Let's imagine a system for translating a sentence from a foreign language
(say Arabic) into your native language (say English). Such a system works
as follows. It analyzes the foreign-language sentence to obtain a
structural representation that captures its essence, i.e. "who did what to
whom where," It then translates (or transfers) the actors, actions, etc.
into words in your language while "copying over" the deeper relationship
between them. Finally it synthesizes a syntactically well-formed sentence
that conveys the essence of the original sentence.
Each step in this process is a hard technical problem, to which the best
known solutions are either not adequate for applications, or good enough
only in narrow application domains, failing when applied to other domains.
This summer, we will concentrate on improving one of these three steps,
namely the synthesis (or generation).
The target language for generation will be English, and that the source
language to the MT system a language of a completely different type
(Arabic and Czech). We will further assume that the transfer produces a
fairly deeply analyzed sentence structure.

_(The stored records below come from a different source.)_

crystal	space group	method	elastic constant (C11) [GPa]	elastic constant (C12) [GPa]	elastic constant (C13) [GPa]	elastic constant (C22) [GPa]	elastic constant (C23) [GPa]	elastic constant (C33) [GPa]
NbFeNiRu	Pmmm	r²SCAN	336	211	171	293	166	262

Simulation summary

r2SCAN run on InGaZnO4 (amorphous), O atom (bonded to 1 Ga and 2 Zn; 3.05 Å from the defect) at interstitial H (charge +1; as a hydroxyl; nearest metals Zn at 2.3 Å, Zn at 2.6 Å, Zn at 2.6 Å, Zn at 2.7 Å and Ga at 2.8 Å) (remark: not checked against measurements; a learned potential made the glass; without the cell's charged background, about 0.2 eV higher per unit of positive charge; with the core hole its sign may differ) finished: initial-state chemical shift of the O 1s binding energy from its mean in the defect-free film = -0.44 eV, change in the atom's initial-state O 1s binding energy on introducing the defect = -0.03 eV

Computed values

W3B2C2 (space group P-6m2, hexagonal) by r2SCAN => formation enthalpy -0.1 eV/atom
MoVBiO7 (space group P2_1, monoclinic) by G0W0 from r2SCAN => calculated Eg (G0W0) 2.72 eV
BaGa2Te4 (space group P4/nbm)
functional: r2SCAN+rVV10
square root of the per-axis mean-square displacement (MSD) of Ba at 0 K: 0.044 Å
square root of the per-axis mean-square displacement (MSD) of Ga at 0 K: 0.046 Å
square root of the per-axis mean-square displacement (MSD) of Te at 0 K: 0.042 Å

Ca2Sb2O7 (space group Imma)
functional: DFT-r2SCAN
square root of the per-axis mean-square displacement (MSD) of Ca at 0 K: 0.052 Å
square root of the per-axis mean-square displacement (MSD) of Sb at 0 K: 0.028 Å
square root of the per-axis mean-square displacement (MSD) of O at 0 K: 0.056 Å

CdPtCl6 (space group P-31c)
functional: r2SCAN+rVV10
square root of the per-axis mean-square displacement (MSD) of Cd at 0 K: 0.047 Å
square root of the per-axis mean-square displacement (MSD) of Pt at 0 K: 0.035 Å
square root of the per-axis mean-square displacement (MSD) of Cl at 0 K: 0.060 Å

MnPO3F·2H2O (space group P-1)
functional: r2SCAN+U+rVV10
square root of the per-axis mean-square displacement (MSD) of Mn at 0 K: 0.047 Å
square root of the per-axis mean-square displacement (MSD) of H at 0 K: 0.149 Å
square root of the per-axis mean-square displacement (MSD) of P at 0 K: 0.045 Å
square root of the per-axis mean-square displacement (MSD) of O at 0 K: 0.067 Å
square root of the per-axis mean-square displacement (MSD) of F at 0 K: 0.069 Å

compound; symmetry; case; theory; calculated energy band gap [eV]
hexagonal RuGa2Al6; P-62m; -; HISS; 0.0
tetragonal ordered Cs0.25K0.25Rb0.5MgP; I4mm; -; RS-DDH; 2.6
orthorhombic Ga3NP2; Imm2; (001) plane strained biaxially by -0.8%; DFT-HSE06; 1.2
tetragonal ordered Cd0.5Zn0.5SnBi2; I-4; P = 4.5 GPa; DFT-HSE06; 0.0
monoclinic Sn4S3O3; Cm; -; evGW0@r²SCAN; 1.8
monoclinic HPbSeCl; C2/m; -; HSEsol; 2.4
rhombohedral Mo2InC; R3m; -; DFT-HSE06; 0.0
Ba3SrO4; Pm-3m; -; DFT-HSE06; 3.5
SrCu3O4; Cmmm; -1% uniaxial strain along [010]; PBEsol+DMFT; 0.0
orthorhombic W2IrNi; Pmm2; -; HSE12s; 0.0
monoclinic BaCu2SiSe2Te2; C2; -; DSH; 2.3
rhombohedral ordered K1.5Li1.5P; R-3m; -; LC-ωPBE+SOC; 6.2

Simulation summary

Task: estimate the EAM (force field) result for Ti4NiAg [Cmmm] (on the lattice of Ti4PdAg) (remark: doubtful: it relaxed to a cell whose proportions differ from the given one's by over 8%).
Answer: lowest ω_opt(Γ) (< 0 if imaginary) 119.3 cm^-1

Q: What does DFT (r2SCAN) give for RuZr2Si2 [Immm]?
A: The density is 6.747 g/cc, the mean nearest-neighbour distance is 2.562 Å, the lattice parameter a is 3.834 Å, the unit cell dimension b is 5.283 Å, the lattice parameter c is 8.255 Å and the average of the 4 shortest interatomic distances from the Ru site is 2.394 Å.

Q: What does DFT (r2SCAN) give for Ge4C [R3m] (+1% biaxial strain in the (0001) plane)?
A: The volume is 18.7 Å^3/atom.

Q: What does DFT (PBEsol) give for CdK4P2 [R-3m] (remark: without LO-TO splitting)?
A: The highest phonon wavenumber at q = 0 (without LO–TO splitting) is 344 cm^-1.
Measurements on it find a highest zone-centre phonon of 355 cm⁻¹ (powder, far-infrared absorption).

Q: What does PBE0+SOC give for ordered CdS0.2Se0.6Te0.2 [R3m] (-1.2% uniaxial strain along [11-20])?
A: The volume is 29.2 Å^3/atom.

Task: estimate the DFT (PBEsol) result for Mg4Rh2SnGe [P-6m2].
Answer: electronic density of states near the Fermi level (within about 0.2 eV) 0.354 states/eV per atom, Hill-averaged shear modulus GH 46.67 GPa, VRH-averaged elastic modulus E 119.9 GPa, elastic tensor component C11 187.6 GPa, elastic tensor component C12 104.7 GPa and elastic tensor component C13 41.55 GPa

Task: estimate the DFT (r2SCAN) result for PtTiSi [F-43m].
Answer: volume 16.9 Å^3/atom

Q: What does DFT (r2SCAN) give for MoWTiSi6 [Fmm2]?
A: The volume is 13.6 Å^3/atom.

| formula | space group | case | method | N(E) within ~0.2 eV of E_F [states/eV per atom] |
|---|---|---|---|---|
| titanium aluminide (TiAl) | P-6m2, #187 | (11-20) face, 5.8 Å film | DFT-PBE | 0.710 |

The incorporation of the deep
analysis makes the whole approach very novel - so far no large-coverage
translation system has tried to operate with such a structure, and the
application to very diverse languages makes it an even more exciting
enterprise!
Within the generation process, we will focus on the structural (syntactic)

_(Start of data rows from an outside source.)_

Compound & Space group & Case & Method & Remark & Result \\
\hline
Li4SeO5 & C2/c & (001) surface, ending in Li over O and Li & r2SCAN & - & isotropic surface stress f (tensile positive) 0.1 N/m \\
Rb5LiO2Te & P4/mmm & O vacancy & r2SCAN+rVV10 with HSE06 band edges & further charges may be stable & double donor level (+2/+1) above E$_v$ 0.09 eV; double donor level (+2/+1) below E$_c$ 1.87 eV; donor level (+1/0) above E$_v$ 1.34 eV; donor level (+1/0) below E$_c$ 0.61 eV \\
GdO2 & C2/m & (001) surface, ending in O over Gd & r2SCAN & - & surface energy σ 1.00 J/m^2 \\
Cu$_2$SiTe$_3$(011) slab & #44 & terminated by half a layer of Cu over Te and Cu & r2SCAN+rVV10 & - & electron work function 4.18 eV \\
SrLaInO4 & Pca21 & Sn on In's site & HSE06 & - & transition level (+1/−1) above E$_v$ 3.79 eV; transition level (+1/−1) below E$_c$ 0.51 eV \\
cuprite (copper(I) oxide) & - & sodium-hydrogen pair (Na$_\text{Cu}$–H$_\text{i}$) & HSE06 & Na_Cu–H_i(-1) is lower with its parts further apart & acceptor level (0/−1) above E$_v$ 1.55 eV; acceptor level (0/−1) below E$_c$ 0.48 eV \\
baddeleyite-type hafnia & - & barium-barium pair (Ba$_\text{Hf}$–Ba$_\text{Hf}$) & HSE06 & Ba_Hf–Ba_Hf(-2) has rearranged away from the named sites & metastable double acceptor level (−1/−2) above E$_v$ 1.47 eV; metastable double acceptor level (−1/−2) below E$_c$ 4.22 eV; metastable triple acceptor level (−2/−3) above E$_v$ 2.36 eV; metastable triple acceptor level (−2/−3) below E$_c$ 3.33 eV \\
SrMgGe & #62 & neutral strontium vacancy (V$_\text{Sr}$), under strontium-rich conditions & r2SCAN & - & ΔE$_f$ 2.30 eV \\
potassium fluorohafnate(111) slab & #225 & terminated by KF$_3$ over Hf, from the bulk band edges & r2SCAN & - & VBM depth below vacuum 8.84 eV \\
RbIn$_5$S$_8$ & #12 & sulfur vacancy (V$_\text{S}$), Wyckoff position 4i (0.33, 0, 0.02), at the chemical potential limit that most favours the defect & r2SCAN with HSE06 band edges & - & formation energy E$_f$ of the defect with charge +2 for a Fermi level at the top of the valence band -2.25 eV; formation energy E$_f$ of the defect with charge 0 for a Fermi level at the top of the valence band 1.60 eV \\
Cu$_3$Al(010) slab & #59 & terminated by half a layer of Cu over CuAl & r2SCAN & - & isotropic surface stress f (tensile positive) 1.4 N/m \\
grossite CA2(100) slab & - & terminated by half a layer of CaO over AlO$_2$ & r2SCAN & - & filled surface-state level above E$_v$ 0.72 eV; energy of the lowest unoccupied surface state below the CBM 0.29 eV; isotropic surface stress f (tensile positive) -0.7 N/m \\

crystal; case; functional; remark; energy barrier for the domain wall to step through the defect in the easier direction [eV]; barrier to the wall stepping through the defect in the less favourable direction [eV]; overall energy barrier for the domain wall to pass the defect, easier direction [eV]; overall energy barrier for the domain wall to pass the defect, harder direction [eV]; energy barrier for moving the defect-free domain wall over the same wall area [eV]
In in place of Al at the 180° domain wall on (10-10) in wurtzite AlN; the zigzag inversion boundary IDB*, charge 0, one defect per 93 Å² of wall, wall moving held flat; r2SCAN on r2SCAN+rVV10 geometries; not checked against measurements; 3.351; 3.423; 3.511; 3.519; 3.110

Calculated properties

[r2SCAN] Ag2SrGe2 (space group I4/mmm, no. 139): electric field gradient V_zz at Sr = 1.62 ×10²¹ V/m², η_Q(Sr) = 0.00, unsigned quadrupole coupling constant (QCC) of Sr = 11.9 MHz, highest pure quadrupole resonance frequency of strontium = 1.99 MHz, electric field gradient V_zz at Ag = -0.68 ×10²¹ V/m², η_Q(Ag) = 0.00
[r2SCAN+rVV10] C16H12CoN2O6 (space group P21/c): K/μ = 2.52, longitudinal sound velocity = 4.50 km s⁻¹, shear sound velocity = 2.29 km s⁻¹, average acoustic velocity = 2.57 km s⁻¹, Debye temperature = 357 K, glass limit of κ_lat = 1.1 W/(m·K)
[r2SCAN+rVV10] InTiPSe5 (space group C2/m): average net Bader charge per In atom = 0.68 e, average net Bader charge per Ti atom = 1.71 e, average net Bader charge per P atom = 0.51 e, average net Bader charge per Se atom = -0.58 e
[r2SCAN] Al2S3 (space group Cc, no. 9): hole effective mass at 5° from the c* axis = 1.3 m_0, effective mass of holes at 5° to the a-axis = 6.0 m_0, effective mass of holes in the b direction = 13 m_0
[HSE06] K2Cd2TeO6 (space group C2/m): theoretical smallest direct band-gap energy E_g,dir = 3.40 eV, theoretical E_g^SOC = 3.36 eV, theoretical minimum direct band gap with spin-orbit coupling = 3.40 eV
[r2SCAN+rVV10] Ag5MnCl12 (space group C2/m): average net Bader charge per Ag atom = 0.77 e, average net Bader charge per Mn atom = 1.63 e, average net Bader charge per Cl atom = -0.46 e
[r2SCAN+rVV10] BiTbCl6 (space group C2, no. 5): E_form = -1.94 eV atom⁻¹
[r2SCAN+rVV10] Rb3USe4 (space group P2/c): theoretical smallest direct band-gap energy E_g,dir = 1.22 eV, theoretical E_g^SOC = 1.02 eV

r2SCAN+rVV10 gives ordered Ca4Mg0.5Cd1.5As2Te3 (No. 164) a mean atomic volume of 28.1 Å3/atom.
r2SCAN+U gives Ni13Ir2O16 (No. 166) a density of 7.79 g cm⁻³ and an E_compound − E_competing phases of 100 meV atom⁻¹.
r²SCAN gives YAgSn (No. 216) an average vacancy-set energy of 1.77 eV.
MS2 predicts that LaIn3 (No. 221) has a mean atomic volume of 26.2 Å3/atom.
r²SCAN gives BaAl2HfO6 (C2/c) a formation energy from the elements of -3.47 eV atom⁻¹.
r²SCAN predicts that Hf5BN3 (Cm) has a formation energy from the elements of -1.48 eV atom⁻¹.
r²SCAN gives the (0001) surface of KNb3Mo2O14 (R-3m) a γ_surf of 0.09 J/m².
r²SCAN predicts that KBaFe3Co3 (Amm2) has a net spin moment of 0.00 μ_B/atom.
r2SCAN+rVV10 predicts that Ca2Mg2RuO2 (I4/mmm) has a net spin moment of 0.00 μ_B/atom.
r²SCAN gives Ac2InO2 (I4/mmm) a density of 7.59 g cm⁻³, an E_compound − E_competing phases of -5 meV atom⁻¹ and a cohesion energy of 5.64 eV atom⁻¹.
r²SCAN predicts that the (11-20) facet of WMo2C2O2 (No. 166) has a γ_surf of 3.20 J/m².
r²SCAN predicts that the (100) surface of CaCeV2O8 (I-4m2) has an ionization potential (IP) of 7.58 eV.
an optimally tuned hybrid with spin-orbit coupling predicts that ZnTeO4 (No. 14) has a computed E_gap of 3.20 eV.
mBJ gives Ca3TeSe2 (No. 71) a computed TB-mBJ direct–fundamental bandgap difference ΔEg of 0.44 eV.
r²SCAN gives Ta7C8 (No. 225) (NM calculation) a formation energy from the elements of -0.44 eV atom⁻¹.
r²SCAN gives Y5TaN6 (No. 12) a shear modulus μ of 142 GPa and a Young modulus of 343 GPa.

Simulation summary

- gas-phase reaction GaH2(NEtMe) → GaH2(NHMe) + C2H4: PBE0-D3(BJ) magnitude of the transition state's imaginary frequency 490 cm-1, C-H distance in the transition state (breaking bond) 1.849 Å, N-C distance in the transition state (breaking bond) 1.546 Å, N-H distance in the transition state (forming bond) 1.105 Å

part, assuming that a morphological generation module exists to complete
the generation process, and will be added to the suite so as to be able to
evaluate the final result, namely, the goodness of the plain English text
coming out of the system. Statistical methods will be used throughout.

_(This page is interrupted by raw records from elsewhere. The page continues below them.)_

First-principles data

tetragonal SSe$_2$Zn$_3$ (space group I-4m2), (001) plane strained biaxially by +1.6% | r2SCAN | elastic strain energy 2.718 meV atom⁻¹ | average in-plane stress (tensile positive) 1.268 GPa
rhombohedral ClF$_2$K (space group R-3m) | LDA (remark: doubtful: it includes the strain energy of another functional's geometry) | ΔH$_f$ -1.88 eV per atom
BaBi2O4 (space group R-3m) | revM06 | calculated VBM–CBM gap 4.65 eV
CaPb2SnTe4 (space group P4/mmm), -1.2% biaxial strain in the (001) plane | rMGGAC (remark: doubtful: the run may have ended in a false, metastable or unconverged electronic or spin state) | calculated minimum direct band gap 1.097 eV
CuAgB2S4 (space group I-4) | HLE17 | calculated VBM–CBM gap 3.03 eV
Hf3SnO8 (space group P2) | HLE16 | average ε$_∞$ 4.272 | long-wavelength index of refraction (isotropic average) 2.067
hexagonal AgAl$_3$Ge$_2$Y$_3$ (space group P-62m) | PET-MAD-S 1.6 (machine-learned potential) | V/N 20.4 Å^3/atom
monoclinic Au$_5$Pt (space group C2/m), external pressure of 8 GPa | EAM (force field) (remark: without LO-TO splitting) | highest Γ-point phonon frequency 152 cm⁻¹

First-principles data

r²SCAN+rVV10 with HSE06 band edges predicts that In vacancy in ScInSe2 (R3m) (in the growth that favours it most) has a formation energy with Fermi level at valence band top (charge 0) of 0.00 eV and a formation energy with Fermi level at valence band top (charge -1) of 0.00 eV.
r²SCAN with HSE06 band edges gives O_P in BeSiAsP (No. 9) (under the most favorable growth conditions for the defect) a formation energy with Fermi level at valence band top (charge +1) of 2.44 eV, a formation energy with Fermi level at valence band top (charge 0) of 3.49 eV and a formation energy with Fermi level at valence band top (charge -1) of 4.74 eV.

DFT results

DFT (r2SCAN) gives the (110) facet of In$_8$Cu$_4$Rh$_3$Li (Pm$\bar{3}$m, cubic) (remark: on the LiRhCu2In4 side of (110), C next to Rh, O to In and Li) a r²SCAN co-adsorption energy of adjacent CO$_2$ fragments of -1.05 eV.
DFT (r2SCAN) predicts that the (100) surface of Pt2ZnAl (P21) (remark: on (100), C next to Pt, O to Al, Pt and Zn) has a r²SCAN co-adsorption energy of adjacent CO$_2$ fragments of -0.56 eV.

Calculations on cubic ordered SnSe$_{0.75}$S$_{0.25}$ [Pm$\bar{3}$m, no. 221] with PBEsol (remark: doubtful: the cell and its end members may not have kept one structure) yield a ΔH$_{mix}$ relative to SnSe (Fm$\bar{3}$m) and SnS (Fm$\bar{3}$m) of 10.20 meV/atom.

A significant part of the workshop preparation will be devoted to
assembling and running a simplified MT system from Arabic/Czech to English
(up to the syntactic structure level), in order to have realistic training
data for the workshop project. As a consequence, we will not only
understand and solve the generation problem, but also learn the mechanics
of an end-to-end MT system, creating the intellectual preparation of team
members to work on other parts of the MT system in the future.